> [Instructions to follow]:
Answer these questions using the email about Pulpcon below:
(a) Which three cities did the writer contact about hosting the convention?
(b) Who is the chairman of the Pulpcon Committee?
(c) When did the committee decide to hold its monthly email meeting?

I received the following email from Mike Chomko yesterday with some startling but not surprising news. Here it is in its entirety:

   Following the 2008 Pulpcon, I came home with a feeling of hope that things were finally going to change and Pulpcon would start reversing its recent losses. Now, nearly two months later, that feeling of hope is gone.

   For a number of years, Jack Cullers, Barry Traylor, and I have been pushing for changes in the way that Pulpcon is run. For years, our pleas have been countered with “that’s the way we’ve always done things.” Following two lengthy committee meetings at the 2008 Pulpcon, Jack, Barry, and I seemed to get enough concessions out of the other committee members to feel that the convention was finally going to be run in new ways.

   At the general business meeting held at this year’s Pulpcon, one idea that was discussed was finding a new site for the convention. Most members in attendance seemed to favor remaining in Ohio, but in a city other than Dayton.

   About two weeks after returning from the convention, I took it upon myself to contact the cities of Cincinnati, Cleveland, and Columbus. All three municipalities responded, but Columbus was by and large the location that demonstrated the most interest in hosting our convention.

   Needing some information for Columbus to put together a proposal for hosting Pulpcon, I contacted Bob Gorton, the chairman of the Pulpcon Committee. Bob provided the required information, but also stated he felt that it was time to renew the contract that Pulpcon had with the Dayton Convention Center.

   I forwarded Bob’s email to the rest of the Pulpcon Committee-Richard Clear, Jack Cullers, Don Ramlow, Mary Ramlow, and Barry Traylor. The result of my email was a vote to renew the contract with Dayton (with Jack, Barry, and myself dissenting) and a reprimand from Bob Gorton. He told me that he was unaware that I had made a motion to call for a vote whether or not to stay with the Dayton Convention Center. I was simply trying to get things done quickly and responsibly.

   At this summer’s committee meetings, Bob Gorton told us he is “not very good with email.” He said that he “largely ignored most email.” However, he agreed to “meet” via email at least once a month. The committee decided to hold a meeting via email on the first weekend of every month. We could contact each other via email at other times, but the monthly meetings would be required.

> [Source data]:
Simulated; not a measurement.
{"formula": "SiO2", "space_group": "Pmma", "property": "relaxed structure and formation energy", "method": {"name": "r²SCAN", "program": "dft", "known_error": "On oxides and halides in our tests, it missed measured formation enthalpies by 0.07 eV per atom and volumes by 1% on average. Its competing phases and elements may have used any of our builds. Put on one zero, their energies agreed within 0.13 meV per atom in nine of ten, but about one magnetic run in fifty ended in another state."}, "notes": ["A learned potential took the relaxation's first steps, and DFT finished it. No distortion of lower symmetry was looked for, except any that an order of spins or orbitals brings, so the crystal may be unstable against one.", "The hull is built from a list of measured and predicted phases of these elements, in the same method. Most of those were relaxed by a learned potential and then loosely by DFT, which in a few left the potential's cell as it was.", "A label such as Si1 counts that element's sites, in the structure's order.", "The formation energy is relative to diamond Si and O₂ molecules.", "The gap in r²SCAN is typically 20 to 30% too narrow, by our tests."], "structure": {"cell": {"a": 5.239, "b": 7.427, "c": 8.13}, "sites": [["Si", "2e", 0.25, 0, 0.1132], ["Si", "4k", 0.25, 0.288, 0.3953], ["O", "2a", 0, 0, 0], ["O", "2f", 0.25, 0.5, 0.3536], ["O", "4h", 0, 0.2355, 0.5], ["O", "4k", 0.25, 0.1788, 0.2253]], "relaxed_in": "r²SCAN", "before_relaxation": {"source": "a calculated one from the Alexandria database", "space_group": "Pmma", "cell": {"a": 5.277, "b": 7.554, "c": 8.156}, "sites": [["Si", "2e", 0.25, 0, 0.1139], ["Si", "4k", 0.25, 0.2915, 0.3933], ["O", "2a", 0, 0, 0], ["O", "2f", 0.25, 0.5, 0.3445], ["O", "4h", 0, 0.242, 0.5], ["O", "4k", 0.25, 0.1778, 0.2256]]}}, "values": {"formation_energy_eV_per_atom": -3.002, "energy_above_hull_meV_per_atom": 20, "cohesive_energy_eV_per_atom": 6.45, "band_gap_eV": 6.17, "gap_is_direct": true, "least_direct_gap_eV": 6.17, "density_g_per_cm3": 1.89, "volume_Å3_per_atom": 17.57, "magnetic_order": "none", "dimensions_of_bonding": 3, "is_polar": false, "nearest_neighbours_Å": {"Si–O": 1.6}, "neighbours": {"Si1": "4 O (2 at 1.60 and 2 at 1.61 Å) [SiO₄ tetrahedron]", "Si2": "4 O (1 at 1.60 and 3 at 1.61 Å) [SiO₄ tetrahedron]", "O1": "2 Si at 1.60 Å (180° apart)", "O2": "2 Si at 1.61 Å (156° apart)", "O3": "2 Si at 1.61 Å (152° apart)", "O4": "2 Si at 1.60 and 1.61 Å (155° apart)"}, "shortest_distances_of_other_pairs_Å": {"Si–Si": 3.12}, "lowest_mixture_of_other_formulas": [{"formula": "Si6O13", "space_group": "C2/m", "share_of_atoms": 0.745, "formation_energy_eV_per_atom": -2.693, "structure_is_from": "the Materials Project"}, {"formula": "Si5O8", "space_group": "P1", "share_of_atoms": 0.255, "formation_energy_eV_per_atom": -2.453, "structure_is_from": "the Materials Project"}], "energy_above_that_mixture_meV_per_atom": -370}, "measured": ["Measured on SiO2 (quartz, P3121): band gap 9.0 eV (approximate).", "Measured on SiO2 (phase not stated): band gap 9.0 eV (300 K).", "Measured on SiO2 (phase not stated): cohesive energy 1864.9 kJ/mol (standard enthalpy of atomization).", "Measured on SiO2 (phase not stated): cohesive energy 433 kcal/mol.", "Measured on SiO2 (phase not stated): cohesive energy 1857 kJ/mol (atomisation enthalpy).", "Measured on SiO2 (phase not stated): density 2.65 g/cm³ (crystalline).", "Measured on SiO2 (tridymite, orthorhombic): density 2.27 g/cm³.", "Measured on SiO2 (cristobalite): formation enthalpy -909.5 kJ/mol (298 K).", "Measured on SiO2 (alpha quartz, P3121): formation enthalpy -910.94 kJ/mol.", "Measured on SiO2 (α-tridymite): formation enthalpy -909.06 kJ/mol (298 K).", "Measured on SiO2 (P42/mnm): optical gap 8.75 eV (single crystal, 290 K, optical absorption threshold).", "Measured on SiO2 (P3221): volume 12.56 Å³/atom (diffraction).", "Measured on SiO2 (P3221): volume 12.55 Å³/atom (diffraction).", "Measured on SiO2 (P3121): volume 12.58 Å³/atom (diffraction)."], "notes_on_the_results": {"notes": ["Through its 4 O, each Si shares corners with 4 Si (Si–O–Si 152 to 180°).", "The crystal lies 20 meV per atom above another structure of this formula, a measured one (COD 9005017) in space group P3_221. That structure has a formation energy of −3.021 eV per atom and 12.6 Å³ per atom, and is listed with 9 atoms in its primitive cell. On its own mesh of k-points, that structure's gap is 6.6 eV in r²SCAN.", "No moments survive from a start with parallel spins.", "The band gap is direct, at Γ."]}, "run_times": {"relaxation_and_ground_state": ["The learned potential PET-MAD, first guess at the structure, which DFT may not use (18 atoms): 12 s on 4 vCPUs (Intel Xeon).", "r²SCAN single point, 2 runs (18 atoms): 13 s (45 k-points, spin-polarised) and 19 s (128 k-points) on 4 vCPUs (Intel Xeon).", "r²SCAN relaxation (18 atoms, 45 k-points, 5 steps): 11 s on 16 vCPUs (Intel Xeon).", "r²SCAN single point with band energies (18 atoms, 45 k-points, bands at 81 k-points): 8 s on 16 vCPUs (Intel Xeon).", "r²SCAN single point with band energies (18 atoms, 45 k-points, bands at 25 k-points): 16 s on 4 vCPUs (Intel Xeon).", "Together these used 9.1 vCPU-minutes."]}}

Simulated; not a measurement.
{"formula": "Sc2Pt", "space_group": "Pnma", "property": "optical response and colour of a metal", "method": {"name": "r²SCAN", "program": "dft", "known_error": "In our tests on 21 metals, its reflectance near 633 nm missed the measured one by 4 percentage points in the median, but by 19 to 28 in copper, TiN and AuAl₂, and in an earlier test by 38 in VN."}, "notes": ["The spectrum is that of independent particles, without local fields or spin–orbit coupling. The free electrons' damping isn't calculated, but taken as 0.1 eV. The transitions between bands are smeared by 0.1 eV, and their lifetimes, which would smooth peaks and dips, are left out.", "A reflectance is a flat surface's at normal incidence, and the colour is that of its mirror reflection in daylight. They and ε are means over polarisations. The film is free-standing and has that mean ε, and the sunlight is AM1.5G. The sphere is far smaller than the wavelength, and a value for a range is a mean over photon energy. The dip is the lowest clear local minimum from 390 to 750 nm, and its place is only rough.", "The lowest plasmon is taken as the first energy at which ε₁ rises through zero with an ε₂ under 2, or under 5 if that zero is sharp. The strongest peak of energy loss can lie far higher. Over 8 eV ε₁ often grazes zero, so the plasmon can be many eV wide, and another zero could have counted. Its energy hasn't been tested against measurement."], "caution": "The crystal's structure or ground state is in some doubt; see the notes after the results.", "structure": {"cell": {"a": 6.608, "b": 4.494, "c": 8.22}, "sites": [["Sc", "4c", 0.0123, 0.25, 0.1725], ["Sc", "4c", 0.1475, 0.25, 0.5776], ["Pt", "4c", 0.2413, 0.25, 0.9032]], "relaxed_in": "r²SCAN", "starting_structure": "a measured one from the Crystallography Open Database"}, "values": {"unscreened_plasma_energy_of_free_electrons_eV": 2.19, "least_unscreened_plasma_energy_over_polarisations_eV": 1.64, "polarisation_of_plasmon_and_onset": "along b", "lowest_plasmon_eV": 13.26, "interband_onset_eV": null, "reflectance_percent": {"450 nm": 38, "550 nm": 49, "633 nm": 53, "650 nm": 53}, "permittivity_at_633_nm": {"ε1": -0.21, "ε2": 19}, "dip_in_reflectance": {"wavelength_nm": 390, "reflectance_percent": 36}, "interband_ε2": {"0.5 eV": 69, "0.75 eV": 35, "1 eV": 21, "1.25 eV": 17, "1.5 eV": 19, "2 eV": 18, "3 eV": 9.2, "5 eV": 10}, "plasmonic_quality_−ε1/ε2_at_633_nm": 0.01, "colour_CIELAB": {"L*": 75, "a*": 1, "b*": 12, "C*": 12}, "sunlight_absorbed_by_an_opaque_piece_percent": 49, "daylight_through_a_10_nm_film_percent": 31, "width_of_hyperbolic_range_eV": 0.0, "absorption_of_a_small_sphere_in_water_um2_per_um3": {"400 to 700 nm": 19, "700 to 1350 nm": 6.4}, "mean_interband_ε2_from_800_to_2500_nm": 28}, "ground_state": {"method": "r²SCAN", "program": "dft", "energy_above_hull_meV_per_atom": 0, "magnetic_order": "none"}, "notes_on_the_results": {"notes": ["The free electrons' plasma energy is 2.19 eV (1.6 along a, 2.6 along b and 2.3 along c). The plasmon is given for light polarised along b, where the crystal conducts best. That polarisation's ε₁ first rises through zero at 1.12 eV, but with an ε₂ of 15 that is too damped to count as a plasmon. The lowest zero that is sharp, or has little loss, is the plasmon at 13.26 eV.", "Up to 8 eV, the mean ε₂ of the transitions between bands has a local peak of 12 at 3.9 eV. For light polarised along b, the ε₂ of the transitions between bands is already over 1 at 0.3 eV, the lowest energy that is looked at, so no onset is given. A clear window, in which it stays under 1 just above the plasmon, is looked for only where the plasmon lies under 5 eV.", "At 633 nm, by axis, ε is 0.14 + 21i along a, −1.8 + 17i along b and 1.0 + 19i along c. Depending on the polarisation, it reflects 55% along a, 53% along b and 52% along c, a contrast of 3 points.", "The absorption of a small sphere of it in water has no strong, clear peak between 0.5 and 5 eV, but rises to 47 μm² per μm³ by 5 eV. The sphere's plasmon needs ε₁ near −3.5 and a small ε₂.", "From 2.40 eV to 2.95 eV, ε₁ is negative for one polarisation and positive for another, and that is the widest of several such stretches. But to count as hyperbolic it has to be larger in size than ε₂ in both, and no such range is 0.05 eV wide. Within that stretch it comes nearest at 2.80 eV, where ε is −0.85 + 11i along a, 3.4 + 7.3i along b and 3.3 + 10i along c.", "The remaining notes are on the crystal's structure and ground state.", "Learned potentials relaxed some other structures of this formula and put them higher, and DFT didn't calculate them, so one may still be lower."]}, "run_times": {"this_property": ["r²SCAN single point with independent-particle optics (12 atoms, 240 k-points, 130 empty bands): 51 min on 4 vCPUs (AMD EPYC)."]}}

> [Task answer]:
(a) Cincinnati, Cleveland, and Columbus
(b) Bob Gorton
(c) The first weekend of every month